An appreciation by Louis McRedmond August 1977 2nd item on page.


  1. No Wikipedia page, but he is included in the Dictionary of Irish Biography.

    1. I am very glad to hear that.

      It's not that Wiki is the be all and end all but it is often a very useful source for checking things providing that their information can be corroborated.

      However, when you see some of the idiots who have long entries while worthies are ignored, it rankles.

    2. Cousin Michael (Ballyhaunis & Maynooth) contributes the following:

      Gratias ago tibi propter blogum hoc.

      McGarry applied for the Presidency of Maynooth in 1968, but was unsuccessful.

      He was very much in touch with the thinking on Continental Europe at the time.

      I did the index for The Furrow when I was a student in Maynooth. It was done every 6 months and I got the then handsome sum of 25 pounds each time.

      Matt and I helped him to unpack and clear his room when he was moving to Ballyhaunis. We also helped him to 's'installer' in Ballyhaunis.

      The poor man had difficulty coping with the time keeping skills of the people in the West of Ireland.

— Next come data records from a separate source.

* Mo: DFT (LDA) atomic volume 15.1 Å^3/atom [experiment: volume = 15.59 Å³/atom (diffraction)]
* beta1-Cu3Al [Fm-3m], at 5 GPa: DFT (r2SCAN) theoretical E<sub>gap</sub> 0.00 eV
* WTiN [Pmn2<sub>1</sub>]: DFT (PBEsol) atomic volume 11.8 Å^3/atom
* ZnSe, biaxial ε<sub>∥</sub> = -2.4%, (001) plane: Stillinger-Weber (force field) atomic volume 22.2 Å^3/atom [experiment: unstrained ZnSe (F-43m): volume = 22.55 Å³/atom (diffraction)]
* B2 CsCl, under an applied pressure of 3 GPa: hybrid DFT (HSE06) theoretical E<sub>gap</sub> 6.41 eV [experiment: CsCl (CsCl type, Pm-3m) at ambient pressure: band gap = 8.3 eV (mostly low-temperature values)]
* TaNb<sub>2</sub>N<sub>3</sub> [P-6m2]: DFT (PBEsol) lattice parameter a 2.931 Å, length of lattice vector c 8.587 Å, mass per unit volume 10.62 g/cm^3, mean distance to the closest neighbouring atom 2.213 Å
* RbO<sub>3</sub>F [R3m]: WC atomic volume 19.4 Å^3/atom
* NbVC<sub>2</sub> [P-6m2]: DFT (PBE) (remark: doubtful: it includes the strain energy of another functional's geometry) E<sub>form</sub> -0.37 eV per atom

LAK ΔSCF on r2SCAN geometries gives an O atom (of a hydroxyl; neighbours In at 2.20 Å (which has 4 O), In at 2.25 Å (5 O), In at 2.34 Å (6 O); H at 0.972 Å; 0.97 Å from the defect) at interstitial H (charge +1; as a hydroxyl; nearest metals In at 2.5 Å, In at 2.6 Å, In at 2.7 Å, Zn at 2.9 Å and Ga at 3.2 Å) in low-density a-InGaZnO4 (ρ = 4.75 g/cm³) (remark: a learned potential made the glass; without the cell's charged background, about 0.2 eV higher per unit of positive charge) a ΔEB(O 1s) with respect to the pristine-film O average of 2.38 eV.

I remember his surprise when a decorator who said he would come 'Thursday,first thing in the morning' failed to turn up.

      He was not, however, a charismatic communicator with the people of Ballyhaunis. I remember our Aunt Molly quoting a friend of hers who said, 'a more ignorant Parish Priest would have suited us better.'

  2. Cousin Michael has also drawn my attention to McGarry's winning a Jacob's Television Award in 1971 for his contributions to RTÉ's Outlook, a series of five minute religious slots, usually contributed by clerics, which went out just before the station closed down for the night.

    As for our Aunt Molly's friend's comment above, it is likely that her friend (i) was one of those Catholics the tranquility of whose faith was assured by John Charles McQuaid on his return from the Vatican Council, and (ii) had not needed the Canon's ministrations to the extent of those who were so fulsome in his praise in Aine McEvoy's appreciation referenced in the post.